#### [Task to complete]
The lines you return should be those containing the string "states", taken from the data below.

#### [Material for the task]
--------
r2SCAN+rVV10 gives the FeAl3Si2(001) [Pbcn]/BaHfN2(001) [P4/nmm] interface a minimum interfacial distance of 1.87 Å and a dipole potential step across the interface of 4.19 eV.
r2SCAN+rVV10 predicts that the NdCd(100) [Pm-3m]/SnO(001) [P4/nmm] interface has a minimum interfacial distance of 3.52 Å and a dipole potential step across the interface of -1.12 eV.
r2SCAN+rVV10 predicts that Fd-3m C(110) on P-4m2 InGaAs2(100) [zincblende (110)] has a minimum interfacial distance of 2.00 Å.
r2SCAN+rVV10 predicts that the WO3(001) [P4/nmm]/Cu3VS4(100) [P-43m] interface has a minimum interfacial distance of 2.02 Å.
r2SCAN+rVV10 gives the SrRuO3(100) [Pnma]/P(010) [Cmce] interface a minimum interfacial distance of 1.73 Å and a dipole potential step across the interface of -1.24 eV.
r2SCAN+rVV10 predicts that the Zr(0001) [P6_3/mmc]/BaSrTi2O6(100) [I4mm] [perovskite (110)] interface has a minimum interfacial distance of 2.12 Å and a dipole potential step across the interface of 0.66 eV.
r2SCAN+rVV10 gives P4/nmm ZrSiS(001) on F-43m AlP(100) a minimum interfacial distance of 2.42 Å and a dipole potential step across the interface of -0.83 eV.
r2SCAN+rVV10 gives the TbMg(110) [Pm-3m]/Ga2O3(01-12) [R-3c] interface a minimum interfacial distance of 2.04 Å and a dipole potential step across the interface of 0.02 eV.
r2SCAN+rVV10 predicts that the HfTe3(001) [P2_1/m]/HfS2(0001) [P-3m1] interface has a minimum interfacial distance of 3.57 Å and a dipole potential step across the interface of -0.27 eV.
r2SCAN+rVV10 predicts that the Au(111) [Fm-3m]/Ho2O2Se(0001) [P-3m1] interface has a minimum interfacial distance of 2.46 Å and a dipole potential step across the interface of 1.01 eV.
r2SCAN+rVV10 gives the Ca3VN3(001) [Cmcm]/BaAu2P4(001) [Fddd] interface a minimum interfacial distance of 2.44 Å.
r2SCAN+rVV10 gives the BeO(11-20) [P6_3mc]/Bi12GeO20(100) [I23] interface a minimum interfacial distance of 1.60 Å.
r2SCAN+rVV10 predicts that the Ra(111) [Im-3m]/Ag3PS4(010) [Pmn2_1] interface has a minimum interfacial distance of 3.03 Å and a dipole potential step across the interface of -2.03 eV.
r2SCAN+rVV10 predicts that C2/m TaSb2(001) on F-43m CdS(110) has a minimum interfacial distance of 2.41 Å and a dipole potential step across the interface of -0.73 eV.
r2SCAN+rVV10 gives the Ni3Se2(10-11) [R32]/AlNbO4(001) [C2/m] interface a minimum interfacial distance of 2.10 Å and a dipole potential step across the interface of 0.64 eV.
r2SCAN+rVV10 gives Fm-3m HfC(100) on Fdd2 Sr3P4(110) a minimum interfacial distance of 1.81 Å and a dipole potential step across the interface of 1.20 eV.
--------
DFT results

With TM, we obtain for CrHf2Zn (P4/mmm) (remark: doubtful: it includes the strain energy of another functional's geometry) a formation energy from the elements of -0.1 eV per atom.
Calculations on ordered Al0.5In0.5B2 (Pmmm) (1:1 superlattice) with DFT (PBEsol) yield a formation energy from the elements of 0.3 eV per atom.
--------
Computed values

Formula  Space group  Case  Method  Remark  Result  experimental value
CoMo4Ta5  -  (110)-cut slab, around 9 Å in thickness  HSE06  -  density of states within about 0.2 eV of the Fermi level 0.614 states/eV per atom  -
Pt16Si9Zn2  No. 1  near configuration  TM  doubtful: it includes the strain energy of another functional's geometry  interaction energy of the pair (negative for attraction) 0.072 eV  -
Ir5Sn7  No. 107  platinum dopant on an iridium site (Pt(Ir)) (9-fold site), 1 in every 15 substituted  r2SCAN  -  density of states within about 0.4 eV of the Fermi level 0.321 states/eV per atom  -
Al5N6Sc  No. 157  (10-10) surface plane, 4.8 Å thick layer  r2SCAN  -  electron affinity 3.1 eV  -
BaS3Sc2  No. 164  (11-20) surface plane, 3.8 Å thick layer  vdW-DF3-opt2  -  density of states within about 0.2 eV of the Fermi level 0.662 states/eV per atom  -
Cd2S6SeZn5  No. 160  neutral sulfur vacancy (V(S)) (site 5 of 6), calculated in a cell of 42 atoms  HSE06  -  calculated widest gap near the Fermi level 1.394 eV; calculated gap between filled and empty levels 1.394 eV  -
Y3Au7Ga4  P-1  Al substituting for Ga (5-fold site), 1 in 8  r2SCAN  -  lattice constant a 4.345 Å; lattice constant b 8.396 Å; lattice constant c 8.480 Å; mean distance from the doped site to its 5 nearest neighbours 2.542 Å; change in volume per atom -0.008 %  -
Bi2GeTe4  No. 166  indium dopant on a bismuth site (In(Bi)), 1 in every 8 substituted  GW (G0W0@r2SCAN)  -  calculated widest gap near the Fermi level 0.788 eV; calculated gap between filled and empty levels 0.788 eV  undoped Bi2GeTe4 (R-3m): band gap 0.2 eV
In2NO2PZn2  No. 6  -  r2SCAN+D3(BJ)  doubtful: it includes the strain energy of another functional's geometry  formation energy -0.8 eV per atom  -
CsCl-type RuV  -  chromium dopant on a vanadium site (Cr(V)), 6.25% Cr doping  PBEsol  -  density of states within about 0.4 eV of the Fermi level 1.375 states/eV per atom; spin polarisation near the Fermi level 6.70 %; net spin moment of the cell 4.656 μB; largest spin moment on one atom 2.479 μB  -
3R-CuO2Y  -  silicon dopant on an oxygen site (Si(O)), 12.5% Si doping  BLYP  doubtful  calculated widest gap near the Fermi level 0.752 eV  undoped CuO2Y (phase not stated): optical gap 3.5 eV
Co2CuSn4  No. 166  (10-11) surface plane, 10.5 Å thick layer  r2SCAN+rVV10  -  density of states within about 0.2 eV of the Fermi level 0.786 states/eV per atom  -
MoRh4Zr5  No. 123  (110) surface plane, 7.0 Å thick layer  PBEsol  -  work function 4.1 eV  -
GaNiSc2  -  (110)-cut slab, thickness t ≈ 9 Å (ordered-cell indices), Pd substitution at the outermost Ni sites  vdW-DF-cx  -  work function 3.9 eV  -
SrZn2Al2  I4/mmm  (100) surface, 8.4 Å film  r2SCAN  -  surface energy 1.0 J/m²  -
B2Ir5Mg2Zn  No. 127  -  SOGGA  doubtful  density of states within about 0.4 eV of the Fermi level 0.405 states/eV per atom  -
--------
#### [Your solution]
CoMo4Ta5  -  (110)-cut slab, around 9 Å in thickness  HSE06  -  density of states within about 0.2 eV of the Fermi level 0.614 states/eV per atom  -
Ir5Sn7  No. 107  platinum dopant on an iridium site (Pt(Ir)) (9-fold site), 1 in every 15 substituted  r2SCAN  -  density of states within about 0.4 eV of the Fermi level 0.321 states/eV per atom  -
BaS3Sc2  No. 164  (11-20) surface plane, 3.8 Å thick layer  vdW-DF3-opt2  -  density of states within about 0.2 eV of the Fermi level 0.662 states/eV per atom  -
CsCl-type RuV  -  chromium dopant on a vanadium site (Cr(V)), 6.25% Cr doping  PBEsol  -  density of states within about 0.4 eV of the Fermi level 1.375 states/eV per atom; spin polarisation near the Fermi level 6.70 %; net spin moment of the cell 4.656 μB; largest spin moment on one atom 2.479 μB  -
Co2CuSn4  No. 166  (10-11) surface plane, 10.5 Å thick layer  r2SCAN+rVV10  -  density of states within about 0.2 eV of the Fermi level 0.786 states/eV per atom  -
B2Ir5Mg2Zn  No. 127  -  SOGGA  doubtful  density of states within about 0.4 eV of the Fermi level 0.405 states/eV per atom  -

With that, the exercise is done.